### [About this exercise]
Using the text on flaky tests below, please answer these questions, marking your answers the same way.
(a) Which library is said to allow for concurrent execution of tests in Python?
(b) What timeout value does the code give to the lock named "redis_lock"?
(c) In which three respects do the differences lie that cause the problem with heterogeneous test runners?

Exercise text: Begin

This way, the tests will consistently pass without incurring any flakiness if we run them sequentially.
However, if the tests are executed concurrently, there is a possibility of encountering flakiness due to potential race conditions or interference between the tests accessing the shared Redis
instance.
You can actually observe non-deterministic outcomes at each execution if you run the tests in the example with pytest-xdist
, a library that allows for concurrent execution of tests in Python.
One solution to prevent such flakiness due to concurrency within the test is to implement locks to ensure proper isolation of access to shared resources. For example:
import pytest
from product import Product
from redis import Redis
redis = Redis()
class Test:
@pytest.fixture(autouse=True, scope="function")
def setup(self):
# Clean up test data from redis before running tests
lock = redis.lock("redis_lock", timeout=5)
with lock:
redis.delete("product:1:quantity")
yield # Release the lock after the test (teardown)
def test_add_quantity(self):
product = Product(1)
product.add_quantity(10)
assert product.quantity == 10
def test_reduce_quantity(self):
product = Product(1)
product.add_quantity(10)
product.reduce_quantity(5)
assert product.quantity == 5
def test_reset_quantity(self):
product = Product(1)
product.add_quantity(10)
product.reset_quantity()
assert product.quantity == 0
With this modification, we can ensure that only one test or thread accesses the shared resource at a time, preventing race conditions and guaranteeing consistent results. While using locks adds overhead and may slow down test execution, it can at least reduce the possibility of flakiness caused by concurrent access to resources.
Heterogeneous test runners
The cause of flaky outcomes is not necessarily due to the way we write the code but also the way we organize test runners to run our tests in, for example, a continuous integration (CI) pipeline. So it may not be problematic if you run your tests only in your local environment or any other consistent environments. But it can happen in environments where multiple different test runners are used to execute tests.
Specifically, the problem with heterogeneous test runners arises from differences in their configurations, capacity, and dependencies. For instance, one test runner might lack some dependencies to run the tests. In this case, a test may pass on one runner but fail on another, leading to inconsistent results.

Exercise text: End
Information provided: Begin

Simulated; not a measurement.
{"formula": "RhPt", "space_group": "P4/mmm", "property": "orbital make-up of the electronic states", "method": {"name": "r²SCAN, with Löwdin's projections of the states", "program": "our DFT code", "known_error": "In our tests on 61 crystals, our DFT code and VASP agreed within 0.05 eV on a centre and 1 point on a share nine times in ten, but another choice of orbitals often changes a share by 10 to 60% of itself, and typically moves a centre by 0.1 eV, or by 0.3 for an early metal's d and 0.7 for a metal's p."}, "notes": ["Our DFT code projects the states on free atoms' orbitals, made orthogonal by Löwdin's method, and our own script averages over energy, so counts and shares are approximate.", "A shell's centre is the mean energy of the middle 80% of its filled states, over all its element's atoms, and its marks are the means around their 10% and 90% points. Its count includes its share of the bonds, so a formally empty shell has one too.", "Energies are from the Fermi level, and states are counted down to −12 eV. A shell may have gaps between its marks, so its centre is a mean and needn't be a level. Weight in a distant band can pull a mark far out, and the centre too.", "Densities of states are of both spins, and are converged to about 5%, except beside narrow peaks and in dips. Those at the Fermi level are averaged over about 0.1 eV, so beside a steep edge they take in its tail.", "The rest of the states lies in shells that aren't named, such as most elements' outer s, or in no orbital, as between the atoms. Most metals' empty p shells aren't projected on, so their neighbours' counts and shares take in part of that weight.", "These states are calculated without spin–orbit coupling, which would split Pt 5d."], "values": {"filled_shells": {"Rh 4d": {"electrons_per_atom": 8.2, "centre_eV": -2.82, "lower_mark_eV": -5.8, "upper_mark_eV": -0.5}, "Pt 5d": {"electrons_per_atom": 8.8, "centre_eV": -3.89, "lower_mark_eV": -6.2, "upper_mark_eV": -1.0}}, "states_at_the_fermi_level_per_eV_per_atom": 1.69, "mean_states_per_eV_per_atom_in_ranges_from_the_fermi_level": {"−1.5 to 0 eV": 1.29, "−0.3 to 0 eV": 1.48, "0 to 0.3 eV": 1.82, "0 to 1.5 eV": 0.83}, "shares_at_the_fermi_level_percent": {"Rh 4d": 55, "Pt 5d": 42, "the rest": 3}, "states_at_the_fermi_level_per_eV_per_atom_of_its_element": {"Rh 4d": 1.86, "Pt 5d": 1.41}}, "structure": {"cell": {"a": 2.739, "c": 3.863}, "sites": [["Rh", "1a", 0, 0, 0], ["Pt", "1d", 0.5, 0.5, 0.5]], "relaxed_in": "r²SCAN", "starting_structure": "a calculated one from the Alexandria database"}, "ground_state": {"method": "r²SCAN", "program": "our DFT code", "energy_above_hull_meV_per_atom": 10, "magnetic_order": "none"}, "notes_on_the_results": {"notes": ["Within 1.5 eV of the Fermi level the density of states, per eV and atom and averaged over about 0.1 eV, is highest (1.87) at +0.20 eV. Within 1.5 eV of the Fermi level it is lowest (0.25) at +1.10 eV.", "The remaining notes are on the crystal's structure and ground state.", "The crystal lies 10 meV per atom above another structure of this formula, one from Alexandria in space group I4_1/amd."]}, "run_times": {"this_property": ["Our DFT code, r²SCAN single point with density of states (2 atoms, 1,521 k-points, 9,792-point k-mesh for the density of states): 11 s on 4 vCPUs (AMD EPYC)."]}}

Information provided: End

### [Output for this task]
(a) pytest-xdist
(b) 5
(c) Configurations, capacity, and dependencies